The humour is unsettlingly ambiguous.
The full-length, dark blue curtain draws back to reveal Fly Davis’ blandly brown, laminate wood-panelled walls and beige carpets that create a space reminiscent of a GHQ, with a large desk centre stage covered in papers with piles more underneath. This room forms the administrative hub of a struggling business in a building that is also the family’s home. It suggests no particular period, other than one with little taste and the costumes add to the confusion. If one wanted to be very generous it might, perhaps, all be designed to heighten the timelessness of the play’s themes.
Ruling this dysfunctional mini Russian empire is the formidable matriarch, Vassa Zheleznova (Siobhán Redmond), whose name, as Rosalind Bartlett points out in a programme article, means ‘of iron’. Her ability to control is by no means absolute, however, and she is often preoccupied with damage limitation. That doesn’t prevent her initiating an abundance of Machiavellian schemes to further her own ends at the expense of others. She has her work cut out covering embarrassing histories, current sleaze and future ambitions in a world where no one is to be trusted. As succinctly put by the Almeida itself, in this crowded house ‘the father is dying. The son is spying. The wife is cheating. The uncle is stealing. The mother is scheming. The dynasty is crumbling.’

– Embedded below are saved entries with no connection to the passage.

Estimates, from a fitted model

Columns: ML-estimated elastic constant C11 [GPa]; ML-estimated α_L [10⁻⁶/K]; ML-estimated Debye temperature [kelvins]
Al2 La5 Os3 = 108 9.9 180
Mg1 Mn1 S3 = 109 12.5 380
I1 Se1 = 12.2 45.7 120
Ba0.012Ca0.108Mn2.43Al1.98Fe0.47Si3O12 = 306 5.8 720
CoCl [F-43m] = 58 20.9 210
Ni2.736Mo0.304Al0.88Ta0.08 = 264 11.7 430
Co0.8Ni3.2 = 276 12.7 460
Cl3 Hf7 = 155 11.9 240
F2 = 6.3 44.1 160
Sr0.9Zn0.1ClF = 95 22.9 310
Nb1 Pr1 Ti1 = 103 9.0 200
Hf1 S4 Si1 = 111 8.9 290
Cl1 Na19 O18 Pb3 = 78 26.4 350
Fe0.38Ni0.62 = 237 11.6 440
Ni2 O4 Sn1 = 271 8.8 490
NbRe2W4O20 = 274 3.9 350
Se7 Tb2 Ti2 = 117 14.0 240
Re0.92La0.08 = 436 6.2 300
Fe0.89Ni0.11 = 195 11.5 420
O4 Sb1 Y1 [I4_1/amd, No. 141] = 247 6.0 440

Q: What does ML-hybrid DFT (HSE06) give for orthorhombic Rh₂Ni₆CoAl₃Sc₄ in Cmce, orthorhombic?
A: The estimated band gap is 0.00 eV.

Task: estimate the ML-DFT (r2SCAN) result for Ga4CuSbN2 in Pmm2.
Answer: bulk modulus 99 GPa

Properties predicted by machine learning for known or invented materials (not first-principles results).

ML-r2SCAN+rVV10 and r2SCAN run on Ba2MgP2 (#36) finished: hole polaron binding = 39 meV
ML-HSE06 + spin-orbit coupling predicts that Hg0.0625Mg0.9375S/MgS on GaAs(001) (remark: this method failed a lab check) has a conduction band offset of MgS with respect to Hg0.0625Mg0.9375S of 0.49 eV.
ML-DFT-r2SCAN gives Ca2F8Zr [Pnma] a mh* of 10.1 m0.
ML-DFT-r2SCAN predicts that cobalt aluminum oxide [P3m1] has an optical dielectric constant calculated with r2SCAN of 3.62.
ML-r²SCANh gives Np4O21Pb2Si2Sn4 [Fd-3m] an E_f of -2.57 eV atom⁻¹.
ML-r²SCAN+rVV10 with HSE06 band edges gives CoAl(110)/CaWO4(001) a Schottky barrier height for electrons of 1.23 eV.
ML-DFT-r2SCAN predicts that an isolated Mn solute atom in tantalum metal [Im-3m] has a heat of solution with respect to the pure elemental solute of 0.27 eV.
ML-DFT-r2SCAN gives Ni2Sc2Zn [P4/mbm] an E_f of -0.45 eV atom⁻¹.
ML-r²SCAN with HSE06 band edges gives a film of Rh2Sn on β-Ga2O3(001) (remark: this method failed a lab check) a Schottky barrier height for electrons of 1.06 eV.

Approximate values from a learned model for materials that may not exist (not first-principles results)

ML-DFT-r2SCAN run on monoclinic Mo₂SnO₇ (C2/c) finished: C13 = 49 GPa
ML-r2SCAN+rVV10 run on Ac2Yb3S8 (P-1) finished: C13 = 41 GPa
ML-DFT-r2SCAN run on Sn10BiSb7Te2 (P2/m) finished: C13 = 37 GPa
ML-DFT-r2SCAN run on Ta3Ti5NbW6 (Cmcm) finished: C13 = 164 GPa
C₈H₁₃N₂O₅P (Pc), pair of N_P and P_N antisite defects, charge: 0 | ML-r²SCAN | formation energy of a pair of neighbouring anti-site defects: 6.93 eV
NbTa₃Sc₈Ho₁₂N₂₄ (C2/m) | ML-GGA-PBEsol (remark: 4f levels left out) | predicted electronic band gap: 0.00 eV
MgBi2 (I4/mmm) | ML-r2SCAN+rVV10 | compression modulus: 42.5 GPa
film of trigonal BaMg₂Sb₂(0001) on monoclinic B₄C(010) | ML-r2SCAN+rVV10 (remark: this method failed a lab check) | work of separation per unit area: 2.17 J/m^2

LiAg2NbSe4 [P-42m, no. 111], Sr_{Ag} center, in the growth that favours it most
functional: ML-r2SCAN+rVV10 with HSE06 band edges
remark: further charges may be stable
formation energy with the Fermi level at midgap: 2.29 eV

interface of germanium with GaSb0.5As0.5 (substrate: Si0.875Ge0.125(001))
functional: ML-HSE06 + spin-orbit coupling
remark: this method failed a lab check
conduction-band edge of GaAs0.5Sb0.5 above that of Ge: 0.01 eV

Cd2TiO4 [Pbam, no. 55], (111) face, from the bulk band edges
functional: ML-hybrid DFT (HSE06)
E_vac − E_VBM: 6.52 eV

single-layer titanium trisulfide on a nickel disilicide (110) electrode
functional: ML-r2SCAN+rVV10
unrelaxed work of separation W_sep: 0.56 J/m^2

Ru4Si3(001)/lead selenide (100)
functional: ML-r2SCAN+rVV10 with HSE06 band edges
remark: this method failed a lab check
Schottky barrier Φn: -0.13 eV

Ti2MnRh3 [Pmmm, no. 47]
functional: ML-DFT (r2SCAN)
bulk resistivity at room temperature: 24.7 micro-ohm cm

indium monosulfide (010) with an arsenic telluride (201) overlayer
functional: ML-r2SCAN+rVV10 with HSE06 band edges
valence-band edge of As2Te3 above that of InS: 1.00 eV

C14H12Cl2As2Pb [C2/c, no. 15]
functional: ML-r2SCAN+rVV10
estimated band gap: 3.02 eV

CaMgAuIn [Amm2]
functional: ML-DFT (r2SCAN)
plasma energy ħω_p: 4.69 eV

Ti2MnRh2NiGa2 [C2]
functional: ML-DFT (r2SCAN)
bulk resistivity at room temperature: 58 micro-ohm cm

AgBi(SO4)2 [C2/m, no. 12]
functional: ML-hybrid DFT (HSE06)
estimated band gap: 4.71 eV

Nb3V2Ge3C [P63/mcm, no. 193], (20-23) face
functional: an ML model of the study of adsorption in HSE06+D4 (starting from r2SCAN's structures)
adsorption energy of oxygen from HSE06 with the D4 dispersion correction: -1.80 eV

gallium arsenide (111)A with a dicalcium stannide (001) overlayer, fit 2
functional: ML-r2SCAN+rVV10 with HSE06 band edges
valence-band edge of Ca2Sn above that of GaAs: 0.75 eV

GaSc3P4 [P-43m], Ga vacancy
functional: ML-hybrid DFT (HSE06)
remark: further charges may be stable
(−1/0) level relative to the valence band maximum: 0.80 eV

Al2Cd3Ag2Sn [Pmma]
functional: ML-DFT (r2SCAN)
ΔEf: 0.05 eV atom⁻¹

strontium(0001)/Cu2CdSiTe4(001)
functional: ML-r2SCAN+rVV10 with HSE06 band edges
remark: this method failed a lab check
Schottky barrier Φn: 0.59 eV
A fitted model's guesses for possibly hypothetical materials (not simulated directly).

Compound & Method & n-type barrier height [eV] \\
\hline
Sr(001) on KBr(001) (rock salt structure) & ML-r2SCAN+rVV10 with HSE06 band edges & 0.6 \\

Formula & Symmetry & Case & Functional & Remark & Result \\
\hline
F-43m ZnTe(110) on P63/mmc MoSe2(0001), fit 2 & - & - & ML-r2SCAN+rVV10 with HSE06 band edges & - & valence band lineup (ZnTe measured from MoSe2) -0.09 eV \\
MnI2·2H2O & C2/m, #12 & - & ML-r2SCAN+U & without LO-TO splitting & highest optical phonon frequency at Γ 3537 cm-1 \\
RhAu4In2 & Cmmm, #65 & (010) surface plane & ML-DFT (r2SCAN) & - & workfunction 4.61 eV \\
ordered Cs0.625K0.375Cl & R-3m, #166 & - & ML-r2SCAN+rVV10 & - & formation energy per atom -2.29 eV atom⁻¹ \\
RbScUTlBr6 & P1, #1 & - & ML-r2SCAN+U+rVV10 & - & effective mass of a hole (m*_h) 15.2 m_e \\
sodium tantalate/barium titanate, strained to Ba0.5Sr0.5TiO3 (001) & - & - & an ML model of a dielectric-dependent hybrid + spin-orbit coupling & this method failed a lab check & conduction band lineup (BaTiO3 measured from NaTaO3) -0.51 eV \\
NaAlH2 & Cmcm, #63 & - & ML-DFT (r2SCAN) & - & effective mass of a hole (m*_h) 0.33 m_e \\
In0.75Ga0.25As/In0.125Al0.875As0.9375P0.0625 on In0.25Ga0.75P(001) & - & - & ML-HSE06 + spin-orbit coupling & this method failed a lab check & conduction band lineup (In0.125Al0.875As0.9375P0.0625 measured from In0.75Ga0.25As) 0.49 eV \\
monolayer PbI2 on Nb(110) & - & - & ML-r2SCAN+rVV10 & - & unrelaxed interfacial cleavage energy 2.29 J m⁻² \\
Ra2Mg2SbTeO12 & P1, #1 & - & ML-r2SCAN+U & - & electron effective mass 5.1 m_e \\
CaPt2Ir4 & P4_2/mnm, #136 & - & ML-DFT (PBEsol) & - & rigidity modulus 103 GPa \\
Ca2AlOsO6 & P2_1/c, #14 & at 300 K & ML-DFT (r2SCAN) & - & isotopically pure lattice thermal conductivity 8.2 W/m·K \\
Al2Hg3Ge2Te3Se5 & P1, #1 & (110) surface plane & ML-r2SCAN+D4 & - & valence band maximum below the vacuum level 5.47 eV \\
Ba4GeSiB4O14 & P-4, #81 & - & ML-DFT (r2SCAN) & - & static dielectric constant ε_0 9.9 \\
ruthenium(0001)–zinc blende-structured boron nitride (110) interface & - & - & ML-r2SCAN+rVV10 with HSE06 band edges & - & Schottky barrier to the conduction band 3.23 eV \\
silicon magnesium oxynitride glass (Si0.9Mg0.1O1.01N0.593) & - & - & ML-DFT (r2SCAN) & a learned potential made the glass & predicted band gap (tail states included) 3.58 eV \\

| Crystal | Theory | Remark | Φ<sub>Bn</sub> [eV] |
|---|---|---|---|
| lead on H-terminated diamond(100) | ML-r2SCAN with HSE06 band edges | this method failed a lab check | 4.9 |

Estimates, from a fitted model

# ML-estimated volume per atom [Å³]; ML-estimated characteristic Debye temperature [K]; ML-estimated incompressibility [GPa]; ML-estimated thermal conductivity κ [W m⁻¹ K⁻¹]; ML-estimated melting temperature T_m [K]
AlCu$_4$Lu, 14.61, 313, 115, 35.5, 1300
Ca$_4$S$_6$Zr, 22.9, 353, 54, 1.60, 1900
Ge$_2$Na$_2$PtSe$_6$, 25.7, 168, 23.6, 0.89, 820
Br$_7$N$_3$, 27.7, 126, 8.9, 1.38, 280
Sm2Ba2GeO7, 15.89, 373, 114, 1.61, 1900
K3EuF6, 18.89, 276, 35.7, 2.06, 1200
Cs2HgSc4Se8 (P-1), 28.0, 190, 34.9, 0.78, 1500
C$_4$Cl$_2$Ir$_2$KNi$_2$S$_{24}$, 22.8, 228, 22.7, 2.62, 810
N$_6$S$_8$Sn, 21.0, 192, 10.8, 2.35, 410
WS$_{1.65}$Se$_{0.35}$, 18.26, 252, 58, 55, 1600
B$_{12}$Nd$_7$Rh$_{12}$, 14.69, 313, 157, 19.8, 1900
CsGd$_2$KS$_4$, 27.9, 251, 44.2, 1.78, 1800
C$_4$FeKO$_{10}$Tl$_4$, 16.23, 222, 36.6, 1.18, 850
H$_6$Mo$_3$O$_{16}$Rb$_2$Zn$_3$, 13.35, 286, 30.0, 1.40, 840
Ag$_3$KPr$_2$Se$_5$, 25.9, 204, 46.1, 0.67, 1300
orthorhombic Br$_{11}$RbTa$_4$ (Pmma, No. 51), 27.9, 134, 20.6, 1.32, 960
MnH5C4N2ClO3 (P21/c, No. 14), 11.87, 308, 20.2, 2.02, 580
Ba$_3$O$_9$Se$_2$, 15.89, 288, 55, 1.93, 1400
H$_4$Mg$_3$Ni$_2$O$_8$V$_2$, 9.46, 548, 107, 4.09, 1400
Br$_2$KMo$_3$Se$_4$, 24.3, 175, 28.4, 1.60, 1200
P$_3$Zr$_2$, 17.64, 457, 134, 6.9, 2000
As$_8$Na$_5$Nb$_3$Zn$_2$, 23.1, 223, 36.1, 1.65, 1100
V2ZnCoO7, 11.72, 427, 94, 2.00, 1300
CrNi, 11.46, 523, 190, 49.3, 1700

Estimates from a network trained on simulations for materials that may not exist (not simulated directly).

* YB2–GaN(000-1) interface: ML-r2SCAN with HSE06 band edges (remark: this method failed a lab check) n-SBH -0.28 eV
* BiSbS3 [C2/m, #12]: ML-DFT-r2SCAN estimated band gap 1.20 eV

This chaotic mix comes vividly to life on stage in a production that’s as messy as the character’s lives. The vehicles of tragedy, comedy, farce and black comedy enter the theatrical roundabout, sometimes giving way, sometimes overtaking, sometimes hogging the road, but crashes always loom heavily and sometimes carnage ensues. None of these styles is able to establish itself as a satisfying genre to hold the play together. There are enough dead bodies for a tragedy and more annoyingly slamming doors than the average Whitehall farce, but it never fully becomes either. The humour is unsettlingly ambiguous, questioning whether it is simply funny, dark, sick or tasteless. Redmond’s performance, at times sterling, manoeuvres it’s way around this labyrinth of uncertainty and acerbic exchanges assisted by the rest of the cast who appear as victims and villains, comedians and sad cases. Moments of shambolic blocking add to the unease along with Joshua Pharo’s lighting that casts shadows all over the place.
It’s an unusual spectacle at the Almeida that sits uncomfortably in the theatre. Whatever the intention behind Vassa, this feuding production fails to satisfy as either a critique of capitalism or as a coherent piece of drama.